__Task instructions__:
Reproduce verbatim the lines of the material below, starting at the line with "We ran DFT (r2SCAN)" and ending at the line with "We ran PBE0", both inclusive; skip the rest.

__Provided data__:
--- --- ---

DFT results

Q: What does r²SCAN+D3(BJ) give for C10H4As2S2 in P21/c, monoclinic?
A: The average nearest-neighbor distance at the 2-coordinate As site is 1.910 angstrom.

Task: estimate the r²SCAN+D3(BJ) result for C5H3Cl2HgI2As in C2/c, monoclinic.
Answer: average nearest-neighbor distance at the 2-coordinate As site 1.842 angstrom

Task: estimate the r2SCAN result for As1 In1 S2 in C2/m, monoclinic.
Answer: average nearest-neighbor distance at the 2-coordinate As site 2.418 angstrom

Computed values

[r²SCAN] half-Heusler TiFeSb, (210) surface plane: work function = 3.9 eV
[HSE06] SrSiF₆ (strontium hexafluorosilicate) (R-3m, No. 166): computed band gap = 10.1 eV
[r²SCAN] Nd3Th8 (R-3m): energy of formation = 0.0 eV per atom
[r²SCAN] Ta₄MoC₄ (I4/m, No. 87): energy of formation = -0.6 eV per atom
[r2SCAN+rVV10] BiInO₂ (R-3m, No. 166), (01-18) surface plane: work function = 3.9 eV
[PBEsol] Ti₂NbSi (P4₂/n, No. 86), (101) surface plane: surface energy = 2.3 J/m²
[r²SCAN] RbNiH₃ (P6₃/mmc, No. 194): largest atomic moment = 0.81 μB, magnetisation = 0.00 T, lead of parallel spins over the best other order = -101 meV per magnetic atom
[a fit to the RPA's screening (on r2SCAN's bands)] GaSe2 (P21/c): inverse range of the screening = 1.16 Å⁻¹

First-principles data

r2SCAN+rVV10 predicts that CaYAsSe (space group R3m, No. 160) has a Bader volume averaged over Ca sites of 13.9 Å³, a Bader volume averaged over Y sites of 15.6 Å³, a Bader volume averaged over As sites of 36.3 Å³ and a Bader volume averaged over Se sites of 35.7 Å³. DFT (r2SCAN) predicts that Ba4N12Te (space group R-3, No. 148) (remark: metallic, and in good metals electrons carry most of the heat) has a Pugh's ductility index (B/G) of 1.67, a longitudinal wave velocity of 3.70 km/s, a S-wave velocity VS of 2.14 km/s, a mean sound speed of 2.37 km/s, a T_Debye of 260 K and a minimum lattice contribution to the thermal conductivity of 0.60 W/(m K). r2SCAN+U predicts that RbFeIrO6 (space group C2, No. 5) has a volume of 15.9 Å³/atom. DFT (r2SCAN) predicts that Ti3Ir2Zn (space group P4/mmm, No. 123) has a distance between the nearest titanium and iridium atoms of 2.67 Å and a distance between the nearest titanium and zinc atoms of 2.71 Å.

--- --- ---

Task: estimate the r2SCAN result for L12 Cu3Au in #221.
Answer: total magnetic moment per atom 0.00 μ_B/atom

--- --- ---

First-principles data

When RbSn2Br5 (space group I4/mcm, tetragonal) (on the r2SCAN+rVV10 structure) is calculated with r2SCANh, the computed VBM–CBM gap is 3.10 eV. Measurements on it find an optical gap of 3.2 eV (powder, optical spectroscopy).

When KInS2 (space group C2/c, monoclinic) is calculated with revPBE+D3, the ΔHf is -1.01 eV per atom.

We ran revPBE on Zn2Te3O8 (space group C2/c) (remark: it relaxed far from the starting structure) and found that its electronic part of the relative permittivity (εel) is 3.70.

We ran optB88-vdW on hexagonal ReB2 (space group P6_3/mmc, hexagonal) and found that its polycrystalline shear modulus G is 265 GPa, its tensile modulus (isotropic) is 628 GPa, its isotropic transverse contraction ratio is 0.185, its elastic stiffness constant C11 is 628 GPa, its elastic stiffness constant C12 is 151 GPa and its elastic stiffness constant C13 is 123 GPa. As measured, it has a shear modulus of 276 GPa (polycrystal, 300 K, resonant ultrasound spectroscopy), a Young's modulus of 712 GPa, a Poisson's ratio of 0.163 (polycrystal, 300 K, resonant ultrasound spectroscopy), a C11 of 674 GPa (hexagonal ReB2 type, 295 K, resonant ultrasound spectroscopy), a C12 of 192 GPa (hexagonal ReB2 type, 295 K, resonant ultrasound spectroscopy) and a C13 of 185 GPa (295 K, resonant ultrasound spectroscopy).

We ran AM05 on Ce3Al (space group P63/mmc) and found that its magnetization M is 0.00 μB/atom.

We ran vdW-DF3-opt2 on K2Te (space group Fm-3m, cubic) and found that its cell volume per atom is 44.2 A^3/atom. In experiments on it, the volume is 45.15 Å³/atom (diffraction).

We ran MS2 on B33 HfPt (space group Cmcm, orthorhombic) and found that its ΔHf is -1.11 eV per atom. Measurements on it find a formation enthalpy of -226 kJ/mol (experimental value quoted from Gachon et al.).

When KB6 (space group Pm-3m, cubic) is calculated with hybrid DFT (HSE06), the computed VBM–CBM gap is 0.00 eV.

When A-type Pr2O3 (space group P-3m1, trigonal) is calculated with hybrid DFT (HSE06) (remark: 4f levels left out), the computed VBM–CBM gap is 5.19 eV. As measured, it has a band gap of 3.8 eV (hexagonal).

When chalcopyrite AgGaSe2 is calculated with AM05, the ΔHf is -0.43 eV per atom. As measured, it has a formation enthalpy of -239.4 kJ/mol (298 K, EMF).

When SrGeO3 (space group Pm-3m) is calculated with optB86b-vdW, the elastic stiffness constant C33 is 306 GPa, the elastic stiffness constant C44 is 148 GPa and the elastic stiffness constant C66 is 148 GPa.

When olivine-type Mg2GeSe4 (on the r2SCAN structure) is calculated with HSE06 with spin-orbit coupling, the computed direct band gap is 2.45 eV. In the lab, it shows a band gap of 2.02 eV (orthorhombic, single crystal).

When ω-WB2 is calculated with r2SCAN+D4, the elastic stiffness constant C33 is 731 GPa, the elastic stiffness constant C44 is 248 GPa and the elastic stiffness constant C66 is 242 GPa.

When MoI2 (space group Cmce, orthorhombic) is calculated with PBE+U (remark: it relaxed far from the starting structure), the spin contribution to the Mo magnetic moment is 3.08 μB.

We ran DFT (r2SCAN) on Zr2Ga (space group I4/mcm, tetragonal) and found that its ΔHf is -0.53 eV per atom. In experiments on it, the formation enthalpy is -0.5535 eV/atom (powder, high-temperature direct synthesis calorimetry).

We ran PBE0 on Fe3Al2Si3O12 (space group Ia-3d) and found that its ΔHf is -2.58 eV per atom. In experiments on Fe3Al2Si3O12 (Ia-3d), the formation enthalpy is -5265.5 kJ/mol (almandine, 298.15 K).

--- --- ---

__Output for this task__:
We ran DFT (r2SCAN) on Zr2Ga (space group I4/mcm, tetragonal) and found that its ΔHf is -0.53 eV per atom. In experiments on it, the formation enthalpy is -0.5535 eV/atom (powder, high-temperature direct synthesis calorimetry).

We ran PBE0 on Fe3Al2Si3O12 (space group Ia-3d) and found that its ΔHf is -2.58 eV per atom. In experiments on Fe3Al2Si3O12 (Ia-3d), the formation enthalpy is -5265.5 kJ/mol (almandine, 298.15 K).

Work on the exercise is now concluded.